BOSTON — A Massachusetts lawmaker representing Cape Cod and local residents urged the Joint Committee on Telecommunications, Utilities, and Energy on July 9 to approve legislation creating a special commission to study the onshore risks posed by transmission and substations needed to bring offshore wind to shore.
The representative who said they filed House Bill 3,585 described projects proposed in densely populated neighborhoods that would place high‑voltage infrastructure near drinking‑water protection zones. “The substations, one has already been built and others are proposed, are on top of our drinking water supply,” the representative told the committee, asking that the legislature establish a commission to analyze financial, environmental, public‑health and public‑safety risks.

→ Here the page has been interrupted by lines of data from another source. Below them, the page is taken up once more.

First-principles data

- BN in F-43m, Ni on B's site: DD-RSH-CAM shortest Ni–N bond length, q = +1 1.77 Å, Ni dopant offset from the lattice site at q = +1 0.00 Å, shortest Ni–N bond length, q = 0 1.77 Å, Ni dopant offset from the lattice site at q = 0 0.00 Å, shortest Ni–N bond length, q = -1 1.81 Å, Ni dopant offset from the lattice site at q = -1 0.07 Å
- O(2×2)/Ru(0001) surface with hcp-site O at 1/4 ML coverage, Cl atom (in Cl3Hf; bonded to Hf) of the adsorbed product of the step HfCl4 → HfCl3* + Cl*, coverage = 0.99/nm2: PBEsol ΔSCF on r2SCAN+rVV10 geometries (remark: not checked against measurements; the product may have lower forms) Cl 2p3/2 XPS chemical shift referenced to Cl bonded to Hf in the free HfCl4 molecule after addition of the adsorbate-free surface's work function -2.66 eV
- gaseous ZnMe(NCO), name: (isocyanato)(methyl)zinc: r2SCAN-D4//ωB97X-D3(BJ) (remark: not checked against measurements) adiabatic ionization potential 10.11 eV, AEA 0.32 eV, anion VDE 1.42 eV
- A-type La2O3, vacant oxygen site paired with a vacant oxygen site, charge -2, spin 1, on the O site with 6 La at a mean 2.73 Å and the O site with 4 La at a mean 2.39 Å, about Cs symmetry, nucleus: La with 6 O at 2.38 to 2.85 Å, 3.69 Å from the atom with the most spin: PBEsol on HSE06 geometries spin density integrated over the atom's Voronoi cell 0.131 electrons
- the gas-phase dissociative ionization e⁻ + SeCl(NEtMe) → SeCl⁺ + NEtMe + 2 e⁻: r2SCAN-D4//ωB97X-D3(BJ) (remark: not checked against measurements) thermodynamic threshold (T = 0 K) 11.41 eV
- w-GaN:(Be,O) with Be substituting 2.08% of cations and O substituting 2.08% of anions, stress-free, single Ga47BeN47O special quasirandom structure, lowest-barrier path found without constraints for polarization reversal in 48 formula units: r2SCAN (remark: not checked against measurements) energy barrier to polarisation reversal, ΔEb 113.4 meV per formula unit
- COOH adsorbed on Mo/N-terminated β-Mo2N(001): optB88-vdW//rev-vdW-DF2 (remark: the same calculation in rev-vdW-DF2 missed its lab check) formation energy referenced to gas-phase H2O, CH4 and H2 0.28 eV
- F_O in amorphous In-Zn oxide (In:Zn = 1:2), on the site of a host O formerly bound to Zn (1.88 Å), Zn (1.92 Å), Zn (1.94 Å) and Zn (2.12 Å): DD-PBE0 (remark: a learned potential made the glass; not checked against measurements; one site in one model) incorporation energy of ½F2 into the O vacancy (initial charge 0, final charge +1, Fermi energy at the CBM, negative if exothermic) -4.37 eV, incorporation energy of ½F2 into the O vacancy (initial charge +2, final charge +1, Fermi energy at the CBM, negative if exothermic) -4.18 eV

Suzanne Conley, chair of the citizens group Save Greater Dossas Beach in Barnstable, testified she opposed current transmission plans that she said would bring multiple high‑voltage cables, splicing vaults and substations to Cape Cod beaches and village centers. She described monitoring work around the operational Vineyard Wind turbines and said local groundwater and coastal access would be affected.
Conley cited specific local concerns gathered by her group: multiple 400‑megawatt cables landing in public beach areas, large splicing vaults in parking lots, and diesel‑like dielectric fluid volumes in certain onshore stations. She asked the committee to advance two bills, H3479 and H3585, that would increase the legislature’s scrutiny of onshore siting and require greater local input.

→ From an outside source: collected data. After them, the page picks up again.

DFT results

compound & space group & system & observed & theory & remark & result \\
\hline
cubic CuO6Sr2V & No. 225 & - & - & DFT (r2SCAN) & - & heat of formation -2.4 eV/atom \\
tetragonal Nb7S2 & No. 139 & - & - & r2SCAN+D4 & - & calculated density 7.57 g/cm³; decomposition energy (negative if stable) 42 meV per atom; N(E_F) 0.85 per eV per atom \\
triclinic BCu5GaGe5O18 & No. 1 & - & - & r2SCAN+U & - & G-modulus 26 GPa; Young's modulus 69 GPa \\
tetragonal BaBi2Ga6Ir8 & No. 123 & - & - & DFT (r2SCAN) & - & bulk modulus B 116 GPa \\
tetragonal CuGaMg2Se4 & No. 121 & - & - & DFT (r2SCAN) & - & G-modulus 22 GPa; Young's modulus 59 GPa \\
AsS3 & P321 & - & - & r2SCAN+rVV10 & - & volume 29 Å³/atom \\
hexagonal C6Li & No. 191 & - & - & DFT (r2SCAN) & - & heat of formation 0.0 eV/atom \\
orthorhombic BiLi2Rb(001) surface & No. 59 & - & - & r2SCAN+rVV10 & - & surface energy 0.3 J m-2 \\
orthorhombic BCuS2 & No. 33 & - & - & DFT (r2SCAN) & - & decomposition energy (negative if stable) -12 meV per atom \\
monoclinic Ag4AsHg4O16V3 & No. 5 & - & - & DFT (r2SCAN) & - & calculated density 7.05 g/cm³ \\
hexagonal Nb2Si & No. 180 & - & - & DFT (PBEsol) & - & average vacancy-set energy 2.89 eV \\
trigonal HfMn2O6(10-11) surface & No. 162 & - & - & DFT (r2SCAN) & - & ionization energy 6.7 eV \\
tetragonal KSiTe2 & No. 114 & - & - & r2SCAN+rVV10 & - & weighted surface energy of the Wulff shape 0.19 J m-2; flatness of the equilibrium crystal habit 1; elongation of the Wulff shape 1.63; E_form (5 nm NP) -0.510 eV/atom \\
monoclinic Na6O8Ti & No. 11 & - & - & DFT (r2SCAN) & - & bulk modulus B 36 GPa \\
Ni3Pt2Ga10 & P4/mbm & - & - & DFT (r2SCAN) & with spin-orbit coupling & decomposition energy (negative if stable) 41 meV per atom \\
CsAuSn15Te15 & P1 & - & - & DFT (r2SCAN) & - & bulk modulus B 21 GPa \\
BaCa7Mn15BeP16 & P3m1 & - & - & hybrid DFT (HSE06) & - & largest atomic magnetic moment 4.21 μB; saturation magnetisation μ_0M_s 0.07 T \\
rhombohedral Ba9O2Pd6(10-11) surface & No. 148 & - & - & DFT (PBEsol) & - & work function Φ 2.4 eV \\
orthorhombic B4NdOs & No. 55 & neutral point defect v_Nd & - & DFT (r2SCAN) & 4f moments left out & change in net spin moment caused by a single vacancy 0.00 μB \\
rhombohedral CsIn4Ni3 & No. 166 & - & - & r2SCAN+rVV10 & - & bulk modulus B 34 GPa \\
Cs2Cu2TiGeS6 & C2 & - & - & r2SCAN+rVV10 & - & calculated density 3.80 g/cm³; decomposition energy (negative if stable) 61 meV per atom; cohesive energy 4.12 eV/atom \\
triclinic Cl38FHK8PbSn7Sr8 & No. 1 & - & - & r2SCAN+rVV10 & - & heat of formation -2.1 eV/atom \\
Na9Ag3BiNb3O16 & R3m & - & - & hybrid DFT (HSE06) & - & calculated E_gap 1.3 eV \\
Ir & P-3m1 & - & Ir (Fm-3m): volume = 14.15 Å³/atom (diffraction) & DFT (r2SCAN) & - & volume 14 Å³/atom \\
orthorhombic In2Te & No. 71 & - & - & DFT (PBEsol) & - & volume 33 Å³/atom \\
hexagonal GaLa3S6SeZn & No. 173 & - & - & hybrid DFT (HSE06) & - & calculated E_gap 3.0 eV \\
orthorhombic Cr2KTe4 & No. 59 & - & - & r2SCAN+rVV10 & the magnetic order is undecided & total magnetic moment per atom 0.8 μ_B/atom \\
monoclinic Cl3Ho2O & No. 12 & - & - & r2SCAN+rVV10 & 4f moments left out & total magnetic moment per atom 0.0 μ_B/atom \\
triclinic MoPS8Se8Si6 & No. 1 & - & - & hybrid DFT (HSE06) & - & calculated E_gap 1.4 eV \\
orthorhombic RhS6Sc3 & No. 22 & - & - & the Wannier-Mott model (on r2SCAN's masses and permittivity) & by the Wannier-Mott model & calculated E_b of the optical-gap exciton 0.09 eV \\
hexagonal AlB4Re2Ti3 & No. 194 & - & - & DFT (r2SCAN) & - & total magnetic moment per atom 0.0 μ_B/atom \\
ScIrH6 & R-3m & - & - & DFT (r2SCAN) & - & total magnetic moment per atom 0.0 μ_B/atom \\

Other witnesses in the hearing supported offshore wind generally but said onshore impacts merit special attention. Environmental groups that support offshore procurement recommended procedural safeguards and stronger wildlife mitigation, and cautioned against duplicative regulations that conflict with the 2024 Climate Act rulemaking.

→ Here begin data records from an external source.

We ran r²SCAN on a complex of interstitial hydrogen and silicon-site magnesium in 4H-SiC (4H polytype, charge 0, C1 but nearly Cs symmetry, atom: the defect's H, with 1 C and 1 Mg as neighbours) (remark: a nearby empty level may soften the modes too much) and found that its highest local vibrational mode (LVM) frequency with only this atom allowed to move is 3102 cm⁻¹, its Einstein-oscillator wavenumber ν̃_E for one atom vibrating along its second-stiffest axis in an otherwise rigid lattice is 1090 cm⁻¹ and its single-atom vibrational frequency in the softest direction with all other atoms frozen is 654 cm⁻¹.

Computed values

Within DFT-LDA, neutral antisite Pd on the Cu sublattice (site 1 of 3) in PdAu4Cu3Sn4 in No. 12 (36-atom host supercell) is found to have a near-Fermi-level density of states (DOS, window half-width ≈ 0.4 eV) of 0.336 states/eV per atom.

Within HSEsol, a neutral missing Se atom (site 2 of 5) in a sheet of Sn3SSe5 (27-atom host supercell) is found to have a calculated largest Eg near the Fermi energy of 1.259 eV and a calculated highest occupied to lowest unoccupied eigenvalue gap of 0.252 eV.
According to DFT (LDA), an atomically thin sheet of ZrS2 (space group R-3m, #166) (3 layers) has a cleavage energy of 0.26 J/m².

Committee members asked proponents for clarifying technical details and for written testimony. No formal votes were taken at the hearing. Proponents requested that the committee create a formal study mechanism so that future siting decisions incorporate community and drinking‑water protections before contracts are finalized.
Sources: testimony to the Joint Committee on Telecommunications, Utilities, and Energy, July 9, 2025. Quotations come from the representative for Barnstable (testifying on House Bill 3,585) and Suzanne Conley, chair, Save Greater Dossas Beach.